Have you ever walked into your home after a trip and thought it smelled musty? Or did you recently pick at some peeling wallpaper and see something black behind the paper? Or maybe the hot water heater flooded when you were out of town and the water sat on the floor for a week? These are all things that might lead you to think your house has mold. This article will discuss some generally recommended next steps.
First, keep in mind that mold is a naturally occurring organism. We encounter thousands of spores every day, especially if we live in a warm tropical place like Florida. While some people may have an allergy to certain mold, mold affects everyone differently. Mold is not normally a problem indoors but with that said, you should always consult a licensed physician to discuss health issues you may be experiencing.
Second, find out whether there is actually mold in your home. If there is visible mold, such as seen in the included photo, then sampling of the air is not necessary. It must be removed. If there is no visible mold but a musty odor, or if building materials have been wet or damp for an extended period of time then it’s time to call in the professionals to conduct a thorough inspection. Mold may be present inside wall cavities, behind appliances, or in other typically inaccessible spaces.
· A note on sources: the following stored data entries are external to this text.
Calculated properties

NaAlSi in P4/nmm, Sn substituting for Al, 1 in 8; r2SCAN meta-GGA; cell length a: 4.173 Å; unit-cell parameter c: 7.289 Å; average distance from the dopant site to its 4 nearest neighbors: 2.679 Å; change in average atomic volume: 3.073 %
ordered Cd0.5Zn0.5Te in P3m1, #156, In incorporated on the Cd sublattice (InCd), 25% In; r2SCAN meta-GGA; cell length a: 4.462 Å; unit-cell parameter c: 7.528 Å; average distance from the dopant site to its 4 nearest neighbors: 2.925 Å; change in average atomic volume: 1.856 %
PbSnSeTe in R3m, In substituting for Sn, 1 in 7; DFT (PBE); calculated occupied-unoccupied gap: 0.000 eV
L12 Co3Ta, (111) face, 8.3 Å film; DFT (PBEsol); surface formation energy: 3.1 J/m²
fluorite-type cobalt disilicide in Fm-3m, #225, (111) face, 9.2 Å film; r2SCAN meta-GGA; surface formation energy: 1.7 J/m²
TiW in Cmmm, (010) surface, 11.3 Å film; DFT (PBE); density of states within about 0.2 eV of the Fermi energy: 1.378 states/eV per atom
AlSc4N5 in I4/m, (100) surface, 13.9 Å film; DFT (PBEsol); electron affinity: 3.3 eV
NbSiC2 in P3m1, #156, P incorporated on the C sublattice (PC) (site 1 of 6), 1 in 18; DFT (PBE); substitutional energy: 0.1 eV
WSeTe in P6_3mc, #186, Cl incorporated on the Se sublattice (ClSe), 1 in 8; PBE+D3(BJ); cell length a: 3.371 Å; unit-cell parameter c: 13.25 Å; average distance from the dopant site to its 3 nearest neighbors: 2.504 Å; change in average atomic volume: -0.870 %
AlIn2Sb3 in P3m1, #156, (11-20) face, 6.8 Å film; DFT (PBE); valence band maximum below the vacuum level: 4.6 eV
WMoGe2Si2 in P4mm, (110) surface, 7.0 Å film; DFT (PBE); surface formation energy: 1.9 J/m²
ordered Ta0.5Nb0.5N in Pmm2, #25, neutral Nb-on-Ta antisite defect (NbTa) (site 2 of 2), 24-atom cell; r2SCAN meta-GGA; density of states within about 0.4 eV of the Fermi energy: 0.072 states/eV per atom
AlGa2NP2 in Imm2, #44, (100) face, 7.3 Å film; PBE0@PBE; calculated smallest direct gap: 1.919 eV
rock-salt YAs in Fm-3m; DFT (PBEsol); volume per atom: 24 A^3/atom; vs measured: volume = 24.21 Å³/atom (diffraction)
ordered Sn0.5Ge0.5Te in Cm, #8; DFT-LDA (remark: doubtful: it includes the strain energy of another functional's geometry); formation energy: -0.2 eV per atom
ordered In0.5Ga0.5Se0.5Te0.5 in P3m1, #156, Sb incorporated on the Te sublattice (SbTe) (next to 3 Ga), 1 in 8; PBE+D3(BJ); substitutional energy: 1.1 eV
ordered Sc0.5Al0.5N in P3m1, #156, O incorporated on the N sublattice (ON) (next to 3 Al and 1 Sc), 1 in 18; DFT-LDA (remark: doubtful); total spin magnetic moment of the cell: 0.135 Bohr magnetons; highest spin magnetic moment among all atomic sites: 0.023 Bohr magnetons
Zn3PbSn2P6 in P-4m2, S substituting for P (site 2 of 3), 1 in 12; DFT (PBE); cell length a: 4.101 Å; unit-cell parameter c: 17.09 Å; average distance from the dopant site to its 4 nearest neighbors: 2.560 Å; change in average atomic volume: 1.256 %
Pt2SnS2Se4 in C2, #5; rev-vdW-DF2; formation energy: -0.4 eV per atom
SnGe2SiO8 in Pm; DFT (PBE); hole effective mass (harmonic mean over directions): 1.558 mₑ
TiTaGeSi3 in C2, (100) surface, 4.3 Å film; DFT (PBE); work function φ: 4.3 eV
kesterite copper zinc tin sulphide, vanadium incorporated on the Sn sublattice, 1 in 4; PET-OMat-S (machine-learned potential); substitutional energy: -0.8 eV
orthorhombic perovskite lanthanum scandium oxide, (100) face, 8.7 Å film; DFT (PBEsol); valence band maximum below the vacuum level: 5.7 eV
gadolinium oxyselenide in P-3m1, #164, (11-20) face, 3.9 Å film; DFT (PBEsol); surface formation energy: 1.0 J/m²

Third, what is leading to the mold growth? Typically, the one condition that is possible to control is moisture availability. Sometimes moisture occurs in a one-time event, such as a flood. Other times, it is a result of recurring conditions such as high indoor humidity, a water leak, a roof leak, an air conditioning duct leak, or other chronic water intrusion.
Finally, the mold or water damaged building materials must be removed and/or cleaned, preferably by a mold remediation contractor to prevent the unnecessary spread of mold spores into other areas not previously affected.
While regulations vary state by state, in Florida at least, an inspector that samples for or otherwise identifies molds must be state licensed as a Florida Licensed Mold Assessor (FLMA). This professional can help to find the mold, as well as the conditions that led to the indoor mold activity and create a remediation plan to address the mold or water damaged materials. The remediation plan advises the licensed remediation contractor as to how the remediation should proceed. It is also recommended that you retain the FLMA to oversee the remediation, at least at critical points, and when the project is complete, which is called a post-remediation verification inspection.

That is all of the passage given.